BKV shares surge as power venture boosts Q1 earnings

EditorLuke Juricic
Published 05/09/2025, 08:52 PM
BKV shares surge as power venture boosts Q1 earnings

Investing.com -- BKV Corporation (NYSE:BKV) reported better-than-expected first quarter earnings on Thursday, driven by strong performance from its power joint venture, sending shares up 4.3% in after-hours trading.

The oil and gas producer posted adjusted earnings of $0.41 per share for the first quarter of 2025. While the company did not provide a comparable analyst estimate, the results appeared to exceed expectations based on the positive stock reaction.

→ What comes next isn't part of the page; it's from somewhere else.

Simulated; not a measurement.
{"formula": "Ge3Te2Se", "space_group": "P3m1", "property": "Seebeck coefficient against doping and temperature", "of": {"carriers": "holes"}, "method": {"name": "Boltzmann equation at a constant relaxation time, on HSE06's bands with spin–orbit coupling, as our own script fitted them to its levels and r²SCAN's", "program": "The DFT code and BoltzTraP2 26.3.1", "known_error": "In our tests on 16 doped crystals with gaps under 1 eV in r²SCAN, it missed 66 measured coefficients by 20 μV/K in the median, and nine in ten by under 70."}, "notes": ["BoltzTraP2 interpolated the bands from 659 k-points that symmetry leaves distinct, and misses further points near the edges by about 4 meV.", "The undoped values hang on the gap, and the coefficient above all on the assumption that electrons and holes have the same relaxation time. At 300 K they hold only for a perfect crystal, since a real one's defects can outnumber so few carriers. At 300 K the coefficient can be tens of μV/K off, since the sums count no state over 18 kT from the Fermi level.", "Each mass is that of one parabolic band with as many holes and the same conductivity or Seebeck coefficient. Those are of the holes alone, and count the undoped crystal's own among them.", "The values without an axis are for grains of all orientations side by side.", "While one sign of carrier conducts, the coefficient depends on how the relaxation time changes with energy, and not on its length. The second set of values has scattering in proportion to the density of states, which in doped crystals missed measurements by more, nearly always falling short, and sometimes had the wrong sign.", "Doping only moves the Fermi level in the static crystal's bands, which is crude at 10²¹ per cm³. Phonon drag and polarons are left out, and whether the crystal can be so doped or so heated isn't calculated.", "The remaining notes are on the crystal's structure and ground state.", "Without spin–orbit coupling, a narrow gap in r²SCAN+rVV10 of a compound of Sb, Te, Hg or Tl can be too wide as well as too narrow.", "With spin–orbit coupling a gap in r²SCAN+rVV10 is usually too narrow, so it needn't be nearer the real one than the gap without."], "caution": "Some of these results are doubtful; see the notes after them.", "structure": {"cell": {"a": 4.093, "c": 10.596}, "sites": [["Ge", "1a", 0, 0, 0], ["Ge", "1b", "1/3", "2/3", 0.309], ["Ge", "1c", "2/3", "1/3", 0.6558], ["Te", "1a", 0, 0, 0.4506], ["Te", "1b", "1/3", "2/3", 0.797], ["Se", "1c", "2/3", "1/3", 0.1179]], "relaxed_in": "r²SCAN+rVV10", "starting_structure": "a calculated one from the Open Quantum Materials Database"}, "values": {"net_doping_per_cm3": [1e+18, 1e+19, 1e+20, 1e+21], "seebeck_coefficient_microvolt_per_K": {"300 K": [455, 261, 91, 40], "600 K": [484, 347, 166, 72], "900 K": [-20, 340, 228, 99]}, "seebeck_coefficient_with_scattering_by_density_of_states_microvolt_per_K": {"300 K": [396, 208, 69, 30], "600 K": [418, 297, 119, 41], "900 K": [-49, 272, 160, 50]}, "seebeck_coefficient_by_axis_microvolt_per_K": {"a": {"300 K": [455, 261, 87, 37], "600 K": [504, 341, 157, 67], "900 K": [85, 353, 216, 94]}, "c": {"300 K": [454, 264, 127, 51], "600 K": [354, 397, 225, 86], "900 K": [-262, 277, 286, 113]}}, "conductivity_over_relaxation_time_1e18_per_ohm_m_s": {"300 K": [0.11, 1.1, 9.2, 76], "600 K": [0.099, 0.92, 8.5, 75], "900 K": [0.47, 0.94, 8.1, 73]}, "conductivity_over_relaxation_time_by_axis_1e18_per_ohm_m_s": {"a": {"300 K": [0.15, 1.4, 12, 84], "600 K": [0.13, 1.2, 11, 83], "900 K": [0.49, 1.2, 10, 81]}, "c": {"300 K": [0.03, 0.29, 2.6, 60], "600 K": [0.038, 0.31, 3.3, 59], "900 K": [0.42, 0.48, 4.0, 58]}}, "undoped_seebeck_coefficient_microvolt_per_K": {"300 K": -199, "600 K": -140, "900 K": -121}, "undoped_seebeck_coefficient_with_scattering_by_density_of_states_microvolt_per_K": {"300 K": -390, "600 K": -212, "900 K": -128}, "undoped_seebeck_coefficient_by_axis_microvolt_per_K": {"a": {"300 K": 237, "600 K": 55, "900 K": -17}, "c": {"300 K": -906, "600 K": -489, "900 K": -326}}, "undoped_conductivity_over_relaxation_time_1e18_per_ohm_m_s": {"300 K": 6e-05, "600 K": 0.041, "900 K": 0.48}, "undoped_conductivity_over_relaxation_time_by_axis_1e18_per_ohm_m_s": {"a": {"300 K": 5.6e-05, "600 K": 0.039, "900 K": 0.48}, "c": {"300 K": 6.9e-05, "600 K": 0.044, "900 K": 0.48}}, "undoped_carriers_of_each_sign_per_cm3": {"300 K": 230000000000000.0, "600 K": 1.7e+17, "900 K": 2.2e+18}, "fermi_level_below_the_valence_band_top_eV": {"300 K": [-0.07, -0.01, 0.09, 0.37], "600 K": [-0.2, -0.08, 0.07, 0.37], "900 K": [-0.28, -0.17, 0.02, 0.35]}, "conductivity_mass_in_electron_masses": {"300 K": [0.26, 0.27, 0.31, 0.37], "600 K": [0.3, 0.31, 0.33, 0.38], "900 K": [0.33, 0.33, 0.35, 0.38]}, "seebeck_mass_in_electron_masses": {"300 K": [0.74, 0.74, 0.7, 1.3], "600 K": [0.74, 0.75, 0.76, 1.2], "900 K": [0.83, 0.84, 0.88, 1.2]}, "highest_power_factor_over_relaxation_time_1e10_W_per_m_K2_s": {"300 K": 13, "600 K": 40, "900 K": 73}, "doping_at_that_power_factor_per_cm3": {"300 K": 8e+20, "600 K": 8e+20, "900 K": 8e+20}, "seebeck_coefficient_at_that_power_factor_microvolt_per_K": {"300 K": 48, "600 K": 82, "900 K": 109}, "with_a_coefficient_of_at_least_100_microvolt_per_K": {"highest_power_factor_over_relaxation_time_1e10_W_per_m_K2_s": {"300 K": 9.4, "600 K": 34}, "doping_at_that_power_factor_per_cm3": {"300 K": 4e+19, "600 K": 4e+20}, "seebeck_coefficient_at_that_power_factor_microvolt_per_K": {"300 K": 156, "600 K": 101}}, "gap_of_these_bands_eV": 0.57}, "ground_state": {"method": "r²SCAN+rVV10", "program": "dft", "energy_above_hull_meV_per_atom": 45, "magnetic_order": "none"}, "notes_on_the_results": {"notes": ["The bands are r²SCAN's, corrected by a fit to HSE06's own levels at 53 k-points. Near the edges the fit misses a point that is left out of it by about 7 meV, on average.", "The bands have a gap of 0.57 eV, against a gap of 0.44 eV in r²SCAN with spin–orbit coupling. HSE06 was made self-consistent on a thin k-mesh, which can widen a narrow gap by about 0.05 eV.", "Within 0.3 eV of their top, the valence bands have maxima at a point near k = (0, 0.07, 0.17) (6 valleys, with one spin), at a point near k = (0.16, 0, 0.17) (6 valleys, with one spin, 0.23 eV lower), at a point near k = (0, 0.06, 0.14) (6 valleys, with one spin, 0.23 eV lower) and at L (3 valleys, 0.27 eV lower). Here k is in the reciprocal axes of the conventional cell. Valleys with a barrier of under 15 meV between them count as one. Where the coupling parts the spins, a valley that is named for a point may lie beside it.", "The undoped crystal's own electrons and holes change the coefficient by 10 μV/K or more up to 10¹⁸ per cm³ at 600 K and up to 10¹⁹ at 900 K, and the second set's often at heavier doping and lower temperature too. Those values, of which some even have their sign reversed, hang on the gap, and on giving electrons and holes the same relaxation time.", "The highest power factor is sought among the dopings of 10¹⁷ to 10²¹ per cm³ that give the coefficient the carriers' own sign, and leave the Fermi level within 0.5 eV of the gap. At 300 and 600 K its coefficient is under 100 μV/K in size, so the carriers' own conduction of heat would leave a poor thermoelectric.", "The remaining notes are on the crystal's structure and ground state.", "Learned potentials relaxed some other structures of this formula and put them higher, and DFT didn't calculate them, so one may still be lower."]}, "run_times": {"this_property": ["r²SCAN single point, 2 runs (6 atoms): 6 s (72 k-points) and 14 s (243 k-points) on 4 vCPUs (AMD EPYC).", "r²SCAN single point with band energies, 4 runs (6 atoms, 144 k-points): from 12 s (bands at 15 k-points) to 25 s (bands at 124 k-points) on 4 vCPUs (AMD EPYC), summing to 71 s.", "r²SCAN+SOC single point with band energies, 7 runs (6 atoms, 144 k-points): from 18 s (bands at 44 k-points) to 56 s (bands at 129 k-points) on 16 vCPUs (AMD EPYC), summing to 3.8 min.", "r²SCAN+SOC single point with band energies, 2 runs (6 atoms, 144 k-points): 29 s (bands at 7 k-points) and 38 s (bands at 15 k-points) on 4 vCPUs (AMD EPYC).", "Gaussian-process model of a hybrid's correction to the bands, 4 runs: 5 to 7 s each on 4 vCPUs (AMD EPYC), summing to 25 s.", "HSE06+SOC single point with band energies, 3 runs (6 atoms, 36 k-points, light settings): from 1.9 min (bands at 14 k-points) to 4.1 min (bands at 18 k-points) on 16 vCPUs (AMD EPYC), summing to 9.6 min.", "BoltzTraP2, band interpolation and Boltzmann transport (6 atoms, 12 bands, 659 irreducible k-points): 31 s on 4 vCPUs (AMD EPYC).", "BoltzTraP2, band interpolation and search for valleys (6 atoms, 12 bands, 659 irreducible k-points): 29 s on 4 vCPUs (AMD EPYC).", "Together these used 3.8 vCPU-hours."]}}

BKV’s power joint venture with Copenhagen Infrastructure Partners delivered Adjusted EBITDA of $19.6 million in Q1, well above the high end of the company’s guidance range. The strong performance was attributed to colder-than-expected weather conditions that led to favorable pricing.

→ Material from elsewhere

0.1201, 0.8105, 0.7465], ["Mg", 0.8568, 0.8448, 0.6627], ["O", 0.8389, 0.9027, 0.9157], ["Mg", 0.3045, 0.9655, 0.7633], ["Si", 0.9907, 0.8225, 0.7313], ["O", 0.0029, 0.045, 0.7962], ["Mg", 0.3847, 0.5642, 0.9368], ["O", 0.2134, 0.7464, 0.6921], ["Si", 0.8731, 0.5756, 0.8873], ["O", 0.0528, 0.2439, 0.7459], ["O", 0.9207, 0.3969, 0.732], ["O", 0.9105, 0.2616, 0.912], ["Mg", 0.1601, 0.6707, 0.9428], ["O", 0.6287, 0.7852, 0.8529], ["O", 0.7548, 0.7198, 0.8073], ["Mg", 0.176, 0.8546, 0.8785], ["Mg", 0.8799, 0.1185, 0.813], ["Mg", 0.3124, 0.3143, 0.6603], ["O", 0.8343, 0.6683, 0.9641], ["O", 0.1576, 0.2827, 0.9248], ["Si", 0.0011, 0.3224, 0.6531], ["O", 0.5172, 0.0129, 0.6427], ["O", 0.5317, 0.0972, 0.8534], ["O", 0.3986, 0.4692, 0.8483], ["Mg", 0.9054, 0.218, 0.8692], ["Mg", 0.9985, 0.1365, 0.7083], ["O", 0.0086, 0.0023, 0.9643], ["Mg", 0.1724, 0.5816, 0.8678], ["O", 0.6348, 0.9714, 0.9109], ["O", 0.6702, 0.3404, 0.9632], ["O", 0.9847, 0.5811, 0.8625], ["Mg", 0.2731, 0.3147, 0.8831], ["Si", 0.7584, 0.3439, 0.7178], ["Mg", 0.6943, 0.162, 0.9331], ["O", 0.5513, 0.6922, 0.9123], ["O", 0.8533, 0.1823, 0.6383], ["O", 0.1889, 0.5218, 0.7567], ["O", 0.4675, 0.9968, 0.9621], ["Si", 0.5174, 0.1631, 0.822], ["O", 0.1514, 0.8222, 0.9658], ["O", 0.7809, 0.4819, 0.6982], ["O", 0.6787, 0.8572, 0.7433], ["Mg", 0.3855, 0.8299, 0.6662], ["Si", 0.0859, 0.37, 0.9097], ["O", 0.31, 0.1432, 0.7434], ["O", 0.5407, 0.8486, 0.6906], ["Mg", 0.8384, 0.5068, 0.9438], ["O", 0.1836, 0.5423, 0.9154], ["O", 0.6817, 0.1994, 0.6965], ["O", 0.3212, 0.6604, 0.9645], ["O", 0.4871, 0.6887, 0.799], ["Mg", 0.2227, 0.7031, 0.735], ["O", 0.3887, 0.8549, 0.7539], ["Mg", 0.8448, 0.8663, 0.8711], ["Si", 0.6384, 0.7742, 0.8169], ["Mg", 0.3752, 0.5161, 0.7748], ["Mg", 0.5579, 0.2775, 0.881], ["O", 0.0048, 0.0018, 0.6402], ["O", 0.759, 0.4206, 0.9026], ["O", 0.6741, 0.3386, 0.6391], ["O", 0.6481, 0.6837, 0.6952], ["O", 0.4709, 0.4795, 0.9634], ["O", 0.5192, 0.3152, 0.8337], ["Mg", 0.703, 0.0531, 0.6705], ["Mg", 0.5069, 0.3459, 0.9392], ["O", 0.1744, 0.8437, 0.6436], ["Si", 0.0291, 0.3764, 0.7536], ["O", 0.2946, 0.017, 0.6911], ["O", 0.4671, 0.3897, 0.8997], ["O", 0.6586, 0.2272, 0.8001], ["O", 0.4784, 0.4897, 0.6404], ["Mg", 0.1407, 0.148, 0.7658], ["O", 0.3066, 0.7825, 0.8707], ["O", 0.8417, 0.6725, 0.6402], ["O", 0.9142, 0.0588, 0.8537], ["O", 0.8369, 0.7054, 0.745], ["O", 0.5315, 0.4924, 0.7571], ["O", 0.3582, 0.6744, 0.6407], ["O", 0.6838, 0.8393, 0.6395], ["O", 0.8257, 0.1516, 0.9635], ["Mg", 0.9951, 0.8368, 0.9414], ["O", 0.0255, 0.861, 0.8544], ["O", 0.9978, 0.5036, 0.9643], ["O", 0.354, 0.18, 0.6397], ["O", 0.5113, 0.1656, 0.9192], ["O", 0.3456, 0.1568, 0.9623], ["O", 0.2414, 0.9535, 0.9178], ["O", 0.6621, 0.3485, 0.7455], ["Mg", 0.7307, 0.5619, 0.7747], ["Si", 0.6682, 0.8372, 0.7083], ["Mg", 0.8435, 0.891, 0.7704], ["Mg", 0.8936, 0.6732, 0.8326], ["Mg", 0.5458, 0.8619, 0.7714], ["Si", 0.6688, 0.8498, 0.9252], ["O", 0.0045, 0.9781, 0.7384], ["Mg", 0.5281, 0.6721, 0.6599], ["Si", 0.3754, 0.0481, 0.9393], ["O", 0.9368, 0.3246, 0.7854], ["O", 0.6591, 0.8391, 0.9617], ["Si", 0.3128, 0.1658, 0.7074], ["O", 0.1512, 0.3369, 0.6382], ["O", 0.7728, 0.636, 0.8719], ["O", 0.4632, 0.3026, 0.6954], ["Mg", 0.0722, 0.0386, 0.8348], ["Mg", 0.5252, 0.1983, 0.6654], ["O", 0.1928, 0.1983, 0.6947], ["Mg", 0.6252, 0.5081, 0.717], ["Mg", 0.5136, 0.905, 0.8712], ["O", 0.8152, 0.9695, 0.6927], ["O", 0.9791, 0.6758, 0.9147], ["Si", 0.8281, 0.3518, 0.807], ["O", 0.0062, 0.8206, 0.6937]]}, "definitions": "The barrier for holes is the channel's valence edge less the insulator's, and that for electrons is the insulator's conduction edge less the channel's. By our own rule, the glass's valence edge passes over one filled level for every 20 anions, which in oxides usually puts it 0.2 to 0.7 eV under the highest, and with nitrogen can put it further. Its conduction edge passes over up to as many empty levels that are spread over fewer than ten atoms.", "run_times": ["r²SCAN and HSE06 on the channel's crystal (8 atoms): 8 s on 16 vCPUs (Intel Xeon).", "melt, quench and vibrations of the glass with PET-MAD, 6 runs (124 atoms): 2,793 to 3,827 s each on 4 vCPUs (AMD EPYC).", "r²SCAN relaxation of the glass in the DFT code, 6 runs (124 atoms): 147 to 289 s each on 16 vCPUs (AMD EPYC, Intel Xeon).", "levels of the glass in the DFT code, once with HSE06 and twice with dielectric-dependent PBE0, 6 runs (124 atoms): 283 to 440 s each on 16 vCPUs (AMD EPYC, Intel Xeon).", "melt and quench of the insulator on the channel with PET-MAD, 10 runs (295 atoms): 744 to 2,264 s each on 16 vCPUs (AMD EPYC, Intel Xeon).", "r²SCAN relaxation of the stack in the DFT code, 10 runs (391 atoms): 143 to 557 s each on 16 vCPUs (AMD EPYC, Intel Xeon)."]}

"Our first quarter results highlight our ability to execute with consistency, to do what we said we would do, and drive results," said David Tameron, BKV’s Chief Financial Officer.

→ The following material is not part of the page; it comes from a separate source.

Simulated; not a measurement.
{"material": "Ba₀.₅Pb₀.₅SnO₃/BaTiO₃ on KTaO₃(001)", "family": "junctions of perovskite oxides", "design": {"substrate": "KTaO3", "face": "001", "first": "Ba0.5Pb0.5SnO3", "second": "BaTiO3"}, "junction": "Ba₀.₅Pb₀.₅SnO₃/BaTiO₃ on KTaO₃(001)", "structure": "perovskite", "substrate": "KTaO₃", "face": "(001)", "method": {"program": "dft", "version": "0.2.0 for most permittivities and relaxations of superlattices", "settings": "PAW at 520 eV. Each layer is relaxed in r²SCAN as a strained bulk crystal. Its band edges are those of a dielectric-dependent hybrid, which is PBE0 with its share of exact exchange set once to the inverse of the layer's electronic permittivity in r²SCAN. r²SCAN adds the shifts from a finer k-mesh and from spin–orbit coupling. The potentials at the atoms of an r²SCAN superlattice line up the two layers, whose middles are held while the interfaces relax, and the barriers are the mean of its two interfaces'."}, "check_against_measurements": {"summary": "The barrier for holes was compared with five measured junctions (Schafranek et al., 2011; Treske et al., 2015; Baniecki et al., 2017; Kim et al., 2019; Hoffmann et al., 2026), which are too few for a verdict. Two of the five are photoemission values that their authors think 0.3 and 0.4 eV too small, and two more junctions were left out since laboratories disagree. Its mean error was 0.58 eV in a value, more than the measured values' mean size of 0.34 eV, and 0.43 eV in a change between two junctions, which beats predicting no change (0.73 eV) only through one of the five. Two barriers calculated as 1.1 eV were measured as 0.16 and 0.30 eV, and one calculated as −0.54 eV as 0.15 eV. HSE06, which hadn't been chosen beforehand, did better on the same five, with 0.37 eV in a value and 0.16 eV in a change. The barrier for electrons did worse than predicting no change, with a mean error of 1.2 eV on six junctions, whose values were derived from valence offsets and gaps, or from tunnelling fits that their authors call underestimates (Kim et al., 2017 and 2019; Cho et al., 2021). Alloys and the gaps are unchecked.", "properties": {"barrier for holes": {"bar": "missed, with too few cases, an error in a change of 0.43 eV, against a bar of 0.35 and 0.73 for predicting no change, and an error in a value of 0.58 eV, against a bar of 0.17", "least_change_taken_as_resolved": "0.75 eV"}}, "failed": {"barrier for electrons": "an error in a change of 0.83 eV, against a bar of 0.13 and 0.27 for predicting no change"}}, "warnings": "An alloy is one small ordered cell, the interfaces are undoped, and the atoms don't vibrate. Whether a layer could be grown, or would relax its strain, separate or take another structure, is untested. Each bulk layer keeps a centre of inversion, so a ferroelectric is calculated unpolarised. The superlattice's free planes can polarise. In five junctions with a titanate, barring their moves in the plane changed the r²SCAN line-up by up to 0.05 eV. Relaxed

Total (EPA:TTEF) production averaged 761.1 million cubic feet equivalent per day (MMcfe/d) in Q1, exceeding the midpoint of guidance. This was down from 821.1 MMcfe/d in the same quarter last year, primarily due to natural production declines and asset sales.

The company generated $6.1 million in adjusted free cash flow during the quarter. Net debt stood at $184.7 million as of March 31, representing a low net leverage ratio of 0.67x.

For the second quarter, BKV expects production of 775-805 MMcfe/d and capital expenditures of $77-103 million. The company maintained its full-year 2025 production guidance of 755-790 MMcfe/d.

"As we move through the rest of 2025, we will remain focused on delivering solid performance in our upstream business, advancing our differentiated CCUS platform, and capitalizing on the asymmetric upside of our power assets," Tameron added.